Making a database with one form being used for inputting
inspection data. This form among other things needs 40
fields to input up to 40 length measurements and 40 more
fields to input up to 40 diameter measurements. I need
statistical analysis for these measurements such as
Standard Deviation, Average and Range. I believe Access
has built in statistical functions to do this. What is
the best way to normalize this data to allow working with
these built in functions? Really need some input, as I
seem to always think flat rather then relationally.
 
L

Lynn Trapp

Actually, I think you will find that the Standard Deviation and Range
functions are Excel functions, not Access functions. Access does have an
Avg() function to calculate averages. I also suspect that you really don't
need so many fields, but can't say for sure without knowing more about your
data.
 
J

John Vinson

Making a database with one form being used for inputting
inspection data. This form among other things needs 40
fields to input up to 40 length measurements and 40 more
fields to input up to 40 diameter measurements. I need
statistical analysis for these measurements such as
Standard Deviation, Average and Range. I believe Access
has built in statistical functions to do this. What is
the best way to normalize this data to allow working with
these built in functions? Really need some input, as I
seem to always think flat rather then relationally.

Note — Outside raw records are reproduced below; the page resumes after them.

Relaxed structures from a DFT study of As on Ge's site at the 30° Shockley partial in Ge (Fd-3m)

They can include metastable forms and reference structures, such as a clean host or a free molecule. Learned potentials proposed many of the starting structures, and made any amorphous part.

The defect in the perfect supercell (AsGe575), relaxed in r2SCAN:
576
Lattice="20.8635 -19.6703 0 20.8635 19.6703 0 0 0 16.0607" pbc="T T T"
Ge 20.864 -17.21 0
Ge 23.182 -16.391 0.001
Ge 16.228 -13.932 -0.001
Ge 23.181 -13.933 0
Ge 18.545 -13.113 0
Ge 25.5 -13.114 0.001
Ge 11.591 -10.654 0
Ge 18.545 -10.655 -0.001
Ge 25.498 -10.656 -0.001
Ge 13.909 -9.835 0
Ge 20.863 -9.835 0
Ge 27.817 -9.838 0.002
Ge 13.909 -7.377 0
Ge 20.864 -7.377 -0.001
Ge 9.273 -6.557 0.001
Ge 16.227 -6.557 0
Ge 23.181 -6.556 0
Ge 30.136 -6.545 0.018
Ge 9.273 -4.099 0
Ge 16.227 -4.099 0
Ge 23.18 -4.098 -0.001
Ge 30.125 -4.089 0
Ge 37.099 -4.089 0.009
Ge 4.638 -3.278 0.001
Ge 11.591 -3.279 0.001
Ge 18.544 -3.279 0
Ge 25.497 -3.276 0
Ge 32.443 -3.281 0.018
Ge 4.638 -0.82 0
Ge 11.591 -0.822 0
Ge 18.545 -0.821 0
Ge 25.498 -0.818 -0.001
Ge 39.412 -0.816 0.002
Ge 0.003 0.002 0.001
Ge 6.955 -0.001 0.001
Ge 13.909 -0.003 0
Ge 20.863 0 0
Ge 27.815 0.003 0
Ge 34.774 0.004 0.002
Ge 6.954 2.457 0
Ge 13.91 2.455 0
Ge 20.864 2.457 -0.001
Ge 27.817 2.461 -0.001
Ge 34.773 2.463 -0.001
Ge 9.272 3.275 0.001
Ge 16.227 3.275 0.001
Ge 23.181 3.279 0
Ge 30.135 3.28 -0.001
Ge 37.092 3.28 0
Ge 9.271 5.733 0.001
Ge 16.23 5.733 0.002
Ge 23.183 5.736 0
Ge 30.137 5.738 -0.001
Ge 11.59 6.546 0.001
Ge 18.547 6.553 0.001
Ge 25.5 6.558 0
Ge 32.454 6.558 0
Ge 11.586 9.004 0.009
Ge 18.551 9.011 0.002
Ge 25.501 9.015 0
Ge 20.867 9.834 0.001
Ge 27.818 9.836 0
Ge 13.934 12.276 0.039
Ge 20.867 12.292 0.002
Ge 27.819 12.294 0
Ge 23.184 13.115 0.001
Ge 23.184 15.573 0.001
Ge 18.555 16.397 0.001
Ge 19.706 -16.39 2.008
Ge 19.705 -13.932 2.007
Ge 26.657 -13.935 2.008
Ge 15.068 -13.112 2.007
Ge 22.023 -13.113 2.008
Ge 15.068 -10.654 2.007
Ge 22.023 -10.655 2.007
Ge 28.973 -10.66 2.01
Ge 10.432 -9.834 2.008
Ge 17.386 -9.835 2.007
Ge 24.34 -9.835 2.008
Ge 10.432 -7.376 2.008
Ge 17.387 -7.377 2.007
Ge 24.343 -7.377 2.005
Ge 31.291 -7.385 2.017
Ge 12.75 -6.557 2.008
Ge 19.704 -6.556 2.007
Ge 26.662 -6.555 2.007
Ge 33.598 -6.545 2.02
Ge 5.796 -4.099 2.008
Ge 12.75 -4.099 2.008
Ge 19.704 -4.098 2.007
Ge 26.656 -4.098 2.006
Ge 33.62 -4.09 2.017
Ge 8.114 -3.279 2.008
Ge 15.068 -3.28 2.008
Ge 22.021 -3.278 2.007
Ge 28.971 -3.274 2.014
Ge 35.936 -3.271 2.015
Ge 1.161 -0.819 2.008
Ge 8.114 -0.821 2.008
Ge 15.068 -0.822 2.007
Ge 22.022 -0.82 2.007
Ge 28.976 -0.816 2.006
Ge 35.935 -0.813 2.01
Ge 3.479 0.001 2.009
Ge 10.432 -0.002 2.008
Ge 17.386 -0.001 2.008
Ge 24.339 0.001 2.007
Ge 31.295 -0.002 2.007
Ge 38.253 0.004 2.01
Ge 3.477 2.458 2.008
Ge 10.432 2.456 2.008
Ge 17.387 2.457 2.008
Ge 24.341 2.459 2.007
Ge 31.297 2.458 2.004
Ge 38.251 2.462 2.008
Ge 5.795 3.277 2.009
Ge 12.75 3.274 2.008
Ge 19.704 3.277 2.008
Ge 26.658 3.28 2.007
Ge 33.613 3.28 2.008
Ge 12.75 5.732 2.01
Ge 19.707 5.735 2.008
Ge 26.659 5.738 2.007
Ge 33.614 5.739 2.007
Ge 8.112 6.553 2.01
Ge 15.066 6.554 2.006
Ge 22.023 6.556 2.008
Ge 28.977 6.558 2.007
Ge 15.072 9.016 2.011
Ge 22.025 9.014 2.008
Ge 28.978 9.016 2.007
Ge 10.427 9.829 2.015
Ge 17.389 9.832 2.008
Ge 24.342 9.835 2.008
Ge 17.386 12.289 2.012
Ge 24.342 12.293 2.008
Ge 19.705 13.116 2.006
Ge 26.659 13.114 2.009
Ge 19.708 15.574 2.009
Ge 22.026 16.394 2.009
Ge 20.864 -17.211 4.015
Ge 23.182 -16.392 4.016
Ge 16.228 -13.931 4.015
Ge 23.181 -13.934 4.015
Ge 18.546 -13.112 4.015
Ge 25.499 -13.115 4.016
Ge 11.591 -10.654 4.015
Ge 18.546 -10.654 4.015
Ge 25.498 -10.657 4.015
Ge 13.909 -9.835 4.015
Ge 20.863 -9.835 4.015
Ge 27.815 -9.837 4.017
Ge 13.91 -7.377 4.015
Ge 20.865 -7.377 4.014
Ge 27.816 -7.379 4.015
Ge 9.272 -6.557 4.016
Ge 16.227 -6.557 4.015
Ge 23.183 -6.556 4.014
Ge 30.13 -6.553 4.021
Ge 9.273 -4.099 4.015
Ge 16.227 -4.099 4.015
Ge 23.181 -4.098 4.014
Ge 30.135 -4.096 4.016
Ge 37.096 -4.096 4.019
Ge 4.637 -3.278 4.016
Ge 11.591 -3.279 4.016
Ge 18.545 -3.278 4.016
Ge 25.497 -3.277 4.015
Ge 32.45 -3.272 4.02
Ge 4.637 -0.82 4.015
Ge 11.591 -0.821 4.015
Ge 18.545 -0.82 4.015
Ge 25.499 -0.819 4.013
Ge 32.456 -0.815 4.016
Ge 39.412 -0.817 4.016
Ge 0.002 0.002 4.016
Ge 6.955 -0.001 4.016
Ge 13.909 -0.002 4.016
Ge 20.863 0 4.015
Ge 27.816 0.003 4.015
Ge 34.773 0.005 4.017
Ge 6.954 2.457 4.015
Ge 13.909 2.456 4.016
Ge 20.864 2.458 4.015
Ge 27.818 2.461 4.014
Ge 34.773 2.463 4.015
Ge 9.272 3.275 4.016
Ge 16.226 3.278 4.015
Ge 23.181 3.279 4.015
Ge 30.136 3.279 4.014
Ge 37.091 3.281 4.016
Ge 9.272 5.733 4.016
Ge 16.228 5.737 4.015
Ge 23.183 5.737 4.015
Ge 30.137 5.737 4.013
Ge 11.589 6.552 4.017
Ge 18.546 6.555 4.015
Ge 25.5 6.558 4.015
Ge 32.454 6.558 4.015
Ge 11.591 9.01 4.019
Ge 18.548 9.013 4.017
Ge 25.501 9.015 4.015
Ge 13.907 9.832 4.018
Ge 20.864 9.835 4.015
Ge 27.818 9.835 4.016
Ge 13.916 12.289 4.016
Ge 20.863 12.292 4.015
Ge 27.818 12.293 4.016
Ge 16.229 13.117 4.018
Ge 23.181 13.115 4.015
Ge 23.183 15.572 4.016
Ge 18.549 16.395 4.017
Ge 19.705 -16.39 6.023
Ge 19.704 -13.932 6.022
Ge 26.658 -13.935 6.022
Ge 15.068 -13.111 6.023
Ge 22.022 -13.113 6.023
Ge 15.069 -10.654 6.022
Ge 22.022 -10.655 6.022
Ge 28.975 -10.658 6.022
Ge 10.432 -9.834 6.023
Ge 17.387 -9.834 6.023
Ge 24.339 -9.835 6.023
Ge 10.432 -7.376 6.022
Ge 17.388 -7.377 6.022
Ge 24.339 -7.378 6.022
Ge 31.295 -7.38 6.022
Ge 12.75 -6.557 6.023
Ge 19.705 -6.556 6.022
Ge 26.656 -6.556 6.022
Ge 33.609 -6.553 6.023
Ge 5.796 -4.099 6.023
Ge 12.75 -4.099 6.023
Ge 19.704 -4.099 6.022
Ge 26.657 -4.098 6.021
Ge 33.616 -4.096 6.022
Ge 8.114 -3.279 6.023
Ge 15.068 -3.279 6.023
Ge 22.021 -3.278 6.022
Ge 28.973 -3.274 6.022
Ge 35.932 -3.273 6.023
Ge 1.161 -0.819 6.023
Ge 8.114 -0.821 6.023
Ge 15.068 -0.821 6.022
Ge 22.023 -0.82 6.021
Ge 28.976 -0.817 6.021
Ge 35.934 -0.816 6.022
Ge 3.478 0 6.023
Ge 10.432 -0.002 6.023
Ge 17.385 0 6.023
Ge 24.34 0.001 6.022
Ge 31.293 0.005 6.022
Ge 38.252 0.004 6.023
Ge 3.477 2.458 6.023
Ge 10.432 2.456 6.023
Ge 17.386 2.46 6.023
Ge 24.341 2.459 6.021
Ge 31.296 2.462 6.022
Ge 38.251 2.461 6.022
Ge 5.795 3.277 6.023
Ge 12.749 3.275 6.024
Ge 19.704 3.278 6.023
Ge 26.658 3.28 6.022
Ge 33.613 3.282 6.023
Ge 12.751 5.733 6.023
Ge 19.706 5.736 6.023
Ge 26.66 5.738 6.022
Ge 33.614 5.74 6.022
Ge 8.112 6.554 6.023
Ge 15.067 6.554 6.024
Ge 22.023 6.557 6.023
Ge 28.977 6.556 6.022
Ge 15.071 9.012 6.023
Ge 22.023 9.015 6.023
Ge 28.978 9.015 6.022
Ge 10.428 9.833 6.023
Ge 17.387 9.834 6.024
Ge 24.341 9.836 6.023
Ge 17.389 12.291 6.024
Ge 24.339 12.293 6.023
Ge 19.705 13.115 6.024
Ge 26.657 13.114 6.024
Ge 19.707 15.573 6.023
Ge 22.024 16.393 6.024
Ge 20.864 -17.211 8.03
Ge 23.182 -16.392 8.031
Ge 16.228 -13.931 8.03
Ge 23.181 -13.934 8.03
Ge 18.546 -13.112 8.03
Ge 25.498 -13.115 8.03
Ge 11.592 -10.654 8.03
Ge 18.545 -10.655 8.03
Ge 25.498 -10.657 8.03
Ge 13.909 -9.834 8.03
Ge 20.863 -9.835 8.03
Ge 27.815 -9.836 8.029
Ge 13.91 -7.376 8.03
Ge 20.864 -7.377 8.03
Ge 27.815 -7.378 8.028
Ge 9.273 -6.556 8.03
Ge 16.228 -6.557 8.03
Ge 23.182 -6.556 8.031
Ge 30.13 -6.553 8.024
Ge 9.273 -4.098 8.03
Ge 16.227 -4.099 8.03
Ge 23.18 -4.099 8.029
Ge 30.134 -4.095 8.028
Ge 37.095 -4.096 8.027
Ge 4.637 -3.278 8.031
Ge 11.591 -3.279 8.031
Ge 18.544 -3.279 8.03
Ge 25.497 -3.277 8.029
Ge 32.45 -3.272 8.024
Ge 4.637 -0.82 8.03
Ge 11.591 -0.821 8.03
Ge 18.546 -0.821 8.029
Ge 25.499 -0.819 8.029
Ge 32.455 -0.815 8.027
Ge 39.411 -0.817 8.03
Ge 0.002 0.002 8.031
Ge 6.955 -0.001 8.031
Ge 13.909 -0.002 8.031
Ge 20.863 0 8.03
Ge 27.815 0.003 8.029
Ge 34.772 0.004 8.029
Ge 6.954 2.457 8.03
Ge 13.91 2.456 8.03
Ge 20.864 2.457 8.029
Ge 27.818 2.461 8.029
Ge 34.773 2.463 8.029
Ge 9.272 3.276 8.031
Ge 16.226 3.279 8.032
Ge 23.181 3.279 8.03
Ge 30.136 3.279 8.031
Ge 37.091 3.281 8.03
Ge 9.271 5.734 8.03
Ge 16.228 5.738 8.031
Ge 23.183 5.737 8.029
Ge 30.137 5.738 8.03
Ge 11.589 6.552 8.03
Ge 18.546 6.555 8.031
Ge 25.5 6.558 8.03
Ge 32.455 6.559 8.03
Ge 11.591 9.01 8.027
Ge 18.547 9.013 8.03
Ge 25.501 9.016 8.03
Ge 13.906 9.833 8.03
Ge 20.864 9.835 8.031
Ge 27.818 9.835 8.03
Ge 13.914 12.29 8.029
Ge 20.861 12.293 8.032
Ge 27.818 12.293 8.03
Ge 16.228 13.117 8.03
Ge 23.18 13.114 8.032
Ge 23.183 15.572 8.03
Ge 18.548 16.395 8.03
Ge 19.705 -16.39 10.038
Ge 19.705 -13.932 10.037
Ge 26.657 -13.935 10.037
Ge 15.068 -13.112 10.038
Ge 22.022 -13.113 10.038
Ge 15.069 -10.654 10.037
Ge 22.022 -10.655 10.037
Ge 28.973 -10.659 10.035
Ge 10.432 -9.834 10.038
Ge 17.386 -9.835 10.038
Ge 24.34 -9.835 10.038
Ge 10.432 -7.376 10.037
Ge 17.387 -7.377 10.037
Ge 24.342 -7.378 10.038
Ge 31.289 -7.384 10.027
Ge 12.75 -6.557 10.038
Ge 19.704 -6.557 10.038
Ge 26.66 -6.555 10.037
Ge 33.595 -6.543 10.027
Ge 5.797 -4.098 10.038
Ge 12.75 -4.099 10.038
Ge 19.704 -4.099 10.037
Ge 26.655 -4.097 10.037
Ge 33.618 -4.088 10.027
Ge 8.114 -3.279 10.038
Ge 15.068 -3.28 10.038
Ge 22.021 -3.278 10.037
Ge 28.97 -3.273 10.032
Ge 35.935 -3.271 10.033
Ge 1.16 -0.819 10.038
Ge 8.114 -0.821 10.038
Ge 15.069 -0.822 10.037
Ge 22.022 -0.82 10.037
Ge 28.975 -0.815 10.036
Ge 35.934 -0.813 10.035
Ge 3.478 0 10.039
Ge 10.432 -0.001 10.039
Ge 17.386 -0.001 10.038
Ge 24.339 0.001 10.037
Ge 31.294 0 10.037
Ge 38.252 0.004 10.037
Ge 3.477 2.458 10.038
Ge 10.431 2.457 10.038
Ge 17.387 2.457 10.037
Ge 24.341 2.459 10.037
Ge 31.297 2.46 10.038
Ge 38.251 2.462 10.037
Ge 5.795 3.277 10.038
Ge 12.749 3.274 10.038
Ge 19.705 3.277 10.038
Ge 26.658 3.28 10.037
Ge 33.613 3.281 10.037
Ge 12.75 5.732 10.036
Ge 19.707 5.735 10.037
Ge 26.66 5.738 10.037
Ge 33.614 5.739 10.037
Ge 8.111 6.553 10.037
Ge 15.066 6.556 10.042
Ge 22.023 6.556 10.038
Ge 28.977 6.558 10.038
Ge 15.07 9.018 10.036
Ge 22.025 9.014 10.037
Ge 28.978 9.016 10.037
Ge 10.427 9.829 10.033
Ge 17.389 9.832 10.04
Ge 24.342 9.835 10.038
Ge 17.384 12.29 10.036
Ge 24.342 12.293 10.037
Ge 19.704 13.116 10.042
Ge 26.659 13.114 10.038
Ge 19.708 15.574 10.036
Ge 22.026 16.394 10.039
Ge 20.864 -17.21 12.045
Ge 23.182 -16.391 12.046
Ge 16.228 -13.932 12.045
Ge 23.181 -13.933 12.045
Ge 18.545 -13.113 12.046
Ge 25.499 -13.114 12.046
Ge 11.591 -10.654 12.045
Ge 18.545 -10.655 12.045
Ge 25.498 -10.657 12.045
Ge 13.909 -9.834 12.046
Ge 20.863 -9.835 12.046
Ge 27.816 -9.837 12.043
Ge 13.909 -7.376 12.045
Ge 20.863 -7.377 12.045
Ge 27.816 -7.381 12.048
Ge 9.273 -6.556 12.046
Ge 16.227 -6.557 12.046
Ge 23.181 -6.556 12.045
Ge 30.134 -6.544 12.025
Ge 9.273 -4.098 12.045
Ge 16.227 -4.099 12.045
Ge 23.179 -4.098 12.044
Ge 30.125 -4.089 12.043
Ge 37.1 -4.089 12.036
Ge 4.638 -3.278 12.046
Ge 11.591 -3.279 12.046
Ge 18.545 -3.279 12.045
Ge 25.496 -3.276 12.044
Ge 32.442 -3.279 12.026
Ge 4.637 -0.82 12.046
Ge 11.591 -0.821 12.045
Ge 18.546 -0.821 12.045
Ge 25.498 -0.818 12.044
Ge 32.457 -0.815 12.048
Ge 39.411 -0.816 12.044
Ge 0.003 0.002 12.046
Ge 6.955 -0.001 12.046
Ge 13.909 -0.003 12.046
Ge 20.863 -0.001 12.045
Ge 27.814 0.004 12.044
Ge 34.774 0.004 12.043
Ge 6.954 2.457 12.045
Ge 13.91 2.455 12.045
Ge 20.864 2.457 12.045
Ge 27.817 2.462 12.044
Ge 34.773 2.463 12.045
Ge 9.272 3.275 12.046
Ge 16.227 3.275 12.046
Ge 23.181 3.279 12.045
Ge 30.135 3.28 12.045
Ge 37.091 3.28 12.045
Ge 9.27 5.733 12.045
Ge 16.23 5.733 12.045
Ge 23.183 5.736 12.045
Ge 30.137 5.739 12.045
Ge 11.59 6.546 12.045
Ge 18.547 6.553 12.046
Ge 25.5 6.558 12.045
Ge 32.454 6.559 12.045
Ge 11.586 9.004 12.037
Ge 18.551 9.011 12.044
Ge 25.501 9.015 12.045
Ge 20.867 9.834 12.046
Ge 27.818 9.836 12.045
Ge 13.932 12.277 12.006
Ge 20.867 12.292 12.045
Ge 27.819 12.294 12.045
Ge 23.184 13.115 12.046
Ge 23.184 15.572 12.045
Ge 18.555 16.397 12.046
Ge 13.903 9.815 12.057
Ge 16.244 13.126 12.057
Ge 19.704 -16.392 14.054
Ge 19.704 -13.934 14.053
Ge 26.659 -13.933 14.053
Ge 15.068 -13.112 14.053
Ge 22.022 -13.114 14.054
Ge 15.068 -10.654 14.053
Ge 22.022 -10.656 14.053
Ge 28.973 -10.653 14.052
Ge 10.432 -9.834 14.053
Ge 17.386 -9.835 14.053
Ge 24.34 -9.835 14.053
Ge 10.432 -7.376 14.053
Ge 17.387 -7.377 14.053
Ge 24.339 -7.378 14.052
Ge 31.252 -7.394 14.05
Ge 12.75 -6.557 14.053
Ge 19.704 -6.557 14.053
Ge 26.657 -6.554 14.052
As 33.614 -6.557 14.054
Ge 5.797 -4.098 14.053
Ge 12.75 -4.099 14.053
Ge 19.704 -4.099 14.053
Ge 26.654 -4.096 14.052
Ge 33.616 -4.051 14.05
Ge 8.114 -3.279 14.054
Ge 15.068 -3.28 14.053
Ge 22.021 -3.278 14.053
Ge 28.968 -3.271 14.053
Ge 35.955 -3.279 14.054
Ge 1.161 -0.818 14.053
Ge 8.114 -0.821 14.053
Ge 15.069 -0.822 14.053
Ge 22.022 -0.82 14.052
Ge 28.974 -0.814 14.051
Ge 35.928 -0.814 14.052
Ge 3.479 0.001 14.054
Ge 10.432 -0.002 14.054
Ge 17.386 -0.002 14.053
Ge 24.339 0.001 14.052
Ge 31.292 0.003 14.052
Ge 38.252 -0.001 14.054
Ge 3.478 2.459 14.053
Ge 10.431 2.456 14.053
Ge 17.387 2.456 14.053
Ge 24.341 2.459 14.052
Ge 31.296 2.462 14.052
Ge 38.249 2.459 14.053
Ge 5.796 3.279 14.054
Ge 12.75 3.273 14.054
Ge 19.705 3.276 14.053
Ge 26.658 3.28 14.053
Ge 33.613 3.281 14.053
Ge 12.75 5.731 14.053
Ge 19.707 5.734 14.053
Ge 26.659 5.738 14.052
Ge 33.614 5.739 14.052
Ge 15.069 6.546 14.054
Ge 8.115 6.556 14.054
Ge 22.024 6.556 14.053
Ge 28.977 6.558 14.053
Ge 15.08 9.004 14.055
Ge 22.026 9.014 14.053
Ge 28.978 9.016 14.053
Ge 10.442 9.813 14.054
Ge 17.394 9.829 14.054
Ge 24.342 9.836 14.053
Ge 17.4 12.286 14.054
Ge 24.342 12.293 14.053
Ge 19.714 13.117 14.054
Ge 26.66 13.114 14.054
Ge 19.71 15.574 14.053
Ge 22.027 16.394 14.054
Ge 27.818 -7.381 16.054
Ge 32.458 -0.817 16.054
Ge 13.904 9.814 16.054
Ge 16.246 13.126 16.054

I'd suggest the following table structure. I'll say you're measuring
Parts, and that each measurement on a given part will be repeated
ReplicateNo times (leave this out if you measure each part only once).

Parts
PartID
Description
<any other info about what is being measured>

Measures
MeasureID
MeasureType <"diameter" or "length" perhaps>
Description <what's being measured, e.g. "Handle to shank"
<maybe other fields, e.g. acceptable low and high value>

Measurements
PartID
MeasureID
ReplicateNo
Measurement

This gives you a "tall thin" Measurements table with one row per
measurement; a Totals query such as

SELECT Parts.Description, Measures.Description, Min([measurement]) AS
MinMeasure, Max([Measurement]) AS MaxMeasure, Avg([Measurement]) AS
Average, StDev([Measurement]) AS Std;
 
T

TC

(snip)
But, let me tell you normalization is not always the best choice, because
it's slows performance by needing to mix data from different tables.

Sorry, but that is absolute nonsense. As long as the relevant table are
primary-keyed correctly, you will not have any problems joining data from
various tables. There are *very few cases* where significant denormalization
is justfied for performance reasons. Your statement is a bit like saying,
"Do not put a foundation under your house. They are big & expensive, & they
will make the house slide down the hill."
The
simplest way to decide in this case if you need or not normalize this, must
be based on how much queries you suppose the data will have (in times per
second or per minute), and if this data can be empty or not, 'cause will be
a big space lost if 2 of this fields are filled and you have de-normalized
data.
The other important thing is the following, think Access really is not
(many people here probably scares with this point of view, and yell me many
ugly things) a database engine because doesn't work at record level, what
this means, Access will retrieve all data from the database and pass it by
the network as a file block, so then you locally filter this table viewing
the rows that you want. For example, think you have a 20000 records table
and you query by one record (ex: where id=3) access will pass to your
computer the 20000 records taking a lot of time of network use (always
precious) and worst, your time, and then when all the table arrives to your
computer, your local copy of access runs the query and shows you the record
number 3.

Nonsense. If you select from a field that is indexed, Access will only pull
the relevant index blocks down the netork, then it will only pull the
specific data blocks required. So in your example, if the id field is
properly indexed, this *will not* pull 20000 records over the network. You
probably just do not know how to index properly!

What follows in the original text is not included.